> [WORK TASK]: List every phrase or sentence that appears in quotation marks in the article on UC Berkeley funding below, in order of appearance.

> [SELECTED PASSAGE]:
Could Trump yank UC Berkeley funding over Yiannopoulos incident?
The University of California-Berkeley was a hotbed of student activism in the 1960s, when young people pushed for greater political freedom on campus as part of the “Free Speech Movement.” Flash forward half a century and the school faces another free-speech firestorm, this time fueled by President Donald Trump.
Mr. Trump issued a threat over Twitter on Thursday, suggesting that he would pull federal funding from the world-renowned university after it canceled a speech by polarizing Breitbart News editor Milo Yiannopoulos. UC Berkeley officials said they canceled the event because of violence sparked by a group of 100 vandals. who aren’t university students, that “undermined the First Amendment rights of the speaker” and attendees.
“If U.C. Berkeley does not allow free speech and practices violence on innocent people with a different point of view - NO FEDERAL FUNDS?” Mr. Trump wrote on Thursday.
Despite the veiled threat, education experts said Mr. Trump would face serious legal obstacles pulling federal funding from UC Berkeley. First, the bulk of the federal monies for universities are earmarked for student loans and grants under Title IV. The law requires institutions to meet certain conditions, mostly involving educational standards, and the president’s questionable assertion that the school violated free speech rights likely wouldn’t offer sufficient legal pretext for excluding Berkeley.

> [THE DATA]:
Relaxed structures from a DFT study of Gd on Hf's site in HfO2 (P42/nmc)

They can include metastable forms and reference structures, such as a clean host or a free molecule. Learned potentials proposed many of the starting structures, and made any amorphous part.

A periodic cell (GdHf19O40, net moment 1 μB), relaxed in HSE06:
60
Lattice="3.5764 7.1528 -5.2019 3.5764 7.1528 5.2019 7.1528 -3.5764 -5.2019" pbc="T T T"
O 9.825 2.492 -8.103
O 8.131 4.451 -7.58
Hf 6.321 4.474 -6.545
Hf 9.84 4.536 -6.465
O 6.374 2.679 -5.524
O 9.814 2.743 -5.507
O 13.568 9.767 -5.485
O 6.218 6.245 -5.427
O 9.814 6.303 -5.449
O 8.075 0.901 -4.961
O 8.038 4.521 -4.968
O 7.977 8.042 -4.963
O 11.587 8.056 -4.995
O 4.704 4.432 -4.83
Hf 8.021 2.723 -3.966
Hf 8.032 -0.87 -3.918
Hf 8.004 6.287 -3.89
Hf 11.544 6.317 -3.873
Hf 4.425 6.376 -3.905
Hf 8.043 9.826 -3.935
Hf 11.613 9.792 -3.883
Hf 4.406 2.6 -3.761
O 6.227 -0.796 -2.862
O 6.281 2.648 -2.886
O 9.798 2.671 -2.908
O 9.824 6.098 -2.866
O 6.255 9.901 -2.871
O 9.834 9.983 -2.909
O 2.573 2.612 -2.834
O 6.215 6.198 -2.846
O 4.329 8.035 -2.464
O 8.201 8.034 -2.459
O 8.014 0.887 -2.388
O 11.54 8.024 -2.371
O 4.438 0.992 -2.303
O 4.442 4.302 -2.261
O 8.013 4.431 -2.347
O 8.068 11.731 -2.283
Hf 6.211 11.686 -1.446
Hf 2.649 0.892 -1.278
Hf 6.243 0.917 -1.341
Hf 6.236 4.448 -1.331
Hf 9.823 4.436 -1.336
Hf 2.655 4.492 -1.265
Gd 6.29 8.073 -1.281
Hf 9.825 8.041 -1.245
O 2.638 2.672 -0.258
O 6.196 2.694 -0.263
O 9.858 6.237 -0.276
O 6.577 10.137 -0.159
O 6.268 6.1 -0.135
O 0.893 0.928 0.224
O 8.181 4.38 0.237
O 4.319 4.483 0.319
O 8.125 8.013 0.304
O 4.492 8.121 0.279
Hf 8.063 6.168 1.256
Hf 4.531 6.272 1.344
O 6.343 6.248 2.381
O 4.467 7.903 2.87

A periodic cell (GdHf19O40, charge +1), relaxed in DD-RSH-CAM:
60
Lattice="3.5764 7.1528 -5.2019 3.5764 7.1528 5.2019 7.1528 -3.5764 -5.2019" pbc="T T T"
O 9.675 2.572 -7.98
O 8.048 4.472 -7.514
Hf 6.241 4.367 -6.491
Hf 9.825 4.406 -6.481
O 6.259 6.289 -5.456
O 6.286 2.597 -5.434
O 9.837 2.66 -5.405
O 9.809 6.202 -5.449
O 13.396 9.754 -5.414
O 8.084 8.01 -5.04
O 8.089 0.834 -4.904
O 4.583 4.441 -4.91
O 8.02 4.423 -4.923
O 11.531 7.991 -4.889
O 6.259 6.371 -4.04
Hf 8.032 -0.995 -3.919
Hf 4.583 2.62 -3.934
Hf 8.059 2.609 -3.918
Hf 4.168 6.232 -3.921
Hf 8.347 6.215 -3.926
Hf 7.986 9.726 -3.915
Hf 11.509 9.764 -3.851
Hf 11.785 6.233 -3.814
O 6.295 -0.882 -2.818
O 6.301 2.76 -2.796
O 9.781 2.891 -2.83
O 9.992 6.138 -2.794
O 6.241 9.849 -2.82
O 9.758 9.906 -2.792
O 2.843 2.767 -2.75
O 4.368 7.875 -2.461
O 8.156 7.899 -2.49
O 4.534 0.911 -2.398
O 8.076 0.965 -2.302
O 7.923 4.849 -2.252
O 11.609 7.981 -2.285
O 8.004 11.744 -2.283
O 4.596 4.814 -2.245
Hf 2.791 0.965 -1.356
Hf 6.288 0.835 -1.291
Hf 9.866 4.465 -1.307
Hf 9.832 7.949 -1.274
Hf 6.252 11.579 -1.268
Hf 6.275 4.377 -1.152
Hf 2.731 4.48 -1.238
Gd 6.253 8.046 -1.235
O 2.674 2.627 -0.201
O 6.245 2.621 -0.177
O 9.818 6.229 -0.211
O 6.253 6.115 -0.077
O 6.291 9.926 -0.089
O 0.767 0.856 0.195
O 4.397 4.399 0.329
O 8.098 4.376 0.303
O 4.435 8.043 0.314
O 8.112 8.004 0.271
Hf 8.053 6.183 1.335
Hf 4.507 6.243 1.368
O 6.303 6.249 2.474
O 4.588 8.06 2.867

A periodic cell (GdHf19O40, net moment 1 μB), relaxed in DD-RSH-CAM:
60
Lattice="3.5764 7.1528 -5.2019 3.5764 7.1528 5.2019 7.1528 -3.5764 -5.2019" pbc="T T T"
O 9.801 2.504 -8.08
O 8.107 4.496 -7.573
Hf 6.282 4.5 -6.498
Hf 9.806 4.523 -6.471
O 6.393 2.674 -5.553
O 9.769 2.737 -5.514
O 9.848 6.309 -5.491
O 13.537 9.787 -5.47
O 6.225 6.304 -5.436
O 8.095 0.945 -4.962
O 8.039 4.547 -4.971
O 8.038 8.074 -5.014
O 11.522 8.126 -4.978
O 4.635 4.384 -4.947
O 4.423 8.027 -4.56
Hf 8.033 2.76 -3.958
Hf 8.065 -0.748 -3.865
Hf 4.406 2.632 -3.876
Hf 4.453 6.075 -3.877
Hf 8.042 6.322 -3.911
Hf 11.611 6.351 -3.944
Hf 8.071 9.844 -3.937
Hf 11.634 9.853 -3.895
O 6.249 -0.764 -2.878
O 6.253 2.642 -2.925
O 9.809 2.708 -2.902
O 9.844 6.058 -2.916
O 6.252 6.167 -2.86
O 6.302 9.918 -2.866
O 9.847 9.974 -2.92
O 2.627 2.601 -2.841
O 4.32 8.041 -2.454
O 8.209 8.018 -2.49
O 4.48 0.947 -2.384
O 8.077 0.899 -2.359
O 7.992 4.404 -2.358
O 11.559 7.986 -2.378
O 4.433 4.402 -2.346
O 8.073 11.714 -2.328
Hf 6.276 0.945 -1.352
Hf 2.771 0.897 -1.327
Hf 9.758 4.443 -1.35
Hf 2.623 4.487 -1.262
Hf 6.224 4.477 -1.348
Gd 6.268 8.041 -1.297
Hf 9.844 8.033 -1.285
Hf 6.288 11.642 -1.345
O 2.56 2.637 -0.258
O 6.184 2.743 -0.299
O 9.944 6.243 -0.299
O 6.261 6.089 -0.132
O 6.244 9.997 -0.144
O 8.193 4.436 0.24
O 8.131 8.034 0.246
O 4.292 4.481 0.273
O 4.433 8.056 0.362
Hf 8.069 6.222 1.277
Hf 4.509 6.249 1.371
O 6.333 6.272 2.373
O 4.487 7.866 3.125

A periodic cell (GdHf19O40, charge -1), relaxed in DD-RSH-CAM:
60
Lattice="3.5764 7.1528 -5.2019 3.5764 7.1528 5.2019 7.1528 -3.5764 -5.2019" pbc="T T T"
O 9.811 2.544 -8.092
O 8.104 4.518 -7.531
Hf 6.288 4.479 -6.476
Hf 9.836 4.478 -6.468
O 6.318 2.664 -5.5
O 9.78 2.697 -5.499
O 6.313 6.286 -5.463
O 9.787 6.27 -5.505
O 13.461 9.779 -5.477
O 8.054 8.076 -4.977
O 8.074 0.885 -4.914
O 4.618 4.468 -4.904
O 8.021 4.476 -4.915
O 11.489 8.069 -4.916
Hf 8.042 -0.933 -3.931
Hf 4.437 2.686 -3.877
Hf 8.049 2.68 -3.9
Hf 4.448 6.254 -3.912
Hf 8.054 6.294 -3.931
Hf 11.625 6.279 -3.892
Hf 8.072 9.834 -3.911
Hf 11.625 9.833 -3.905
O 6.262 -0.741 -2.906
O 6.251 2.652 -2.892
O 9.847 2.712 -2.892
O 9.835 6.107 -2.905
O 6.257 6.197 -2.888
O 6.264 9.895 -2.888
O 9.863 9.971 -2.89
O 2.656 2.689 -2.831
O 4.313 8.047 -2.464
O 8.208 8.045 -2.466
O 4.443 0.944 -2.344
O 8.069 0.955 -2.305
O 4.46 4.421 -2.304
O 8.031 4.408 -2.306
O 11.571 7.996 -2.328
O 8.063 11.673 -2.304
Hf 2.685 0.892 -1.302
Hf 6.252 0.918 -1.333
Hf 9.848 4.442 -1.332
Hf 2.659 4.458 -1.275
Hf 6.251 4.467 -1.337
Gd 6.261 8.045 -1.305
Hf 9.84 8.035 -1.267
Hf 6.274 11.622 -1.336
O 2.633 2.652 -0.262
O 6.216 2.734 -0.275
O 9.89 6.243 -0.303
O 6.261 6.1 -0.14
O 6.261 9.989 -0.14
O 0.89 0.861 0.227
O 8.185 4.445 0.286
O 4.325 4.469 0.298
O 4.412 8.048 0.283
O 8.109 8.041 0.282
Hf 4.508 6.249 1.326
Hf 8.049 6.234 1.309
O 6.29 6.252 2.372
O 4.503 7.998 2.859

A periodic cell (GdHf19O40, net moment 1 μB), relaxed in DD-RSH-CAM:
60
Lattice="3.5764 7.1528 -5.2019 3.5764 7.1528 5.2019 7.1528 -3.5764 -5.2019" pbc="T T T"
O 9.827 2.494 -8.108
O 8.131 4.454 -7.579
Hf 6.328 4.478 -6.551
Hf 9.836 4.533 -6.463
O 6.376 2.684 -5.533
O 9.808 2.741 -5.511
O 9.813 6.304 -5.457
O 13.58 9.762 -5.488
O 6.221 6.249 -5.434
O 8.073 0.903 -4.96
O 8.038 4.522 -4.965
O 7.978 8.045 -4.96
O 11.58 8.057 -4.991
O 4.729 4.434 -4.804
Hf 8.018 2.723 -3.966
Hf 8.029 -0.864 -3.921
Hf 8.006 6.289 -3.892
Hf 11.546 6.315 -3.875
Hf 4.426 6.395 -3.9
Hf 8.045 9.826 -3.936
Hf 11.616 9.791 -3.884
Hf 4.394 2.59 -3.759
O 6.224 -0.795 -2.868
O 6.275 2.647 -2.893
O 9.794 2.667 -2.909
O 9.826 6.095 -2.873
O 6.215 6.197 -2.854
O 6.254 9.907 -2.879
O 9.838 9.988 -2.917
O 2.569 2.608 -2.833
O 4.322 8.039 -2.463
O 8.208 8.034 -2.458
O 8.011 0.886 -2.385
O 11.543 8.024 -2.369
O 4.435 0.993 -2.301
O 4.44 4.299 -2.257
O 8.013 4.429 -2.344
O 8.069 11.731 -2.268
Hf 6.208 11.678 -1.443
Hf 2.648 0.891 -1.274
Hf 6.241 0.917 -1.343
Hf 6.234 4.447 -1.335
Hf 9.824 4.434 -1.337
Hf 2.656 4.491 -1.265
Gd 6.291 8.08 -1.275
Hf 9.829 8.043 -1.247
O 2.637 2.673 -0.261
O 6.195 2.695 -0.27
O 9.858 6.237 -0.283
O 6.577 10.141 -0.156
O 6.267 6.093 -0.136
O 0.893 0.935 0.227
O 8.186 4.377 0.239
O 4.317 4.482 0.325
O 8.13 8.01 0.309
O 4.48 8.113 0.287
Hf 8.064 6.164 1.252
Hf 4.527 6.267 1.35
O 6.344 6.246 2.376
O 4.467 7.898 2.876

> [RESULT OF THIS EXERCISE]:
“Free Speech Movement”
“undermined the First Amendment rights of the speaker”
“If U.C. Berkeley does not allow free speech and practices violence on innocent people with a different point of view - NO FEDERAL FUNDS?”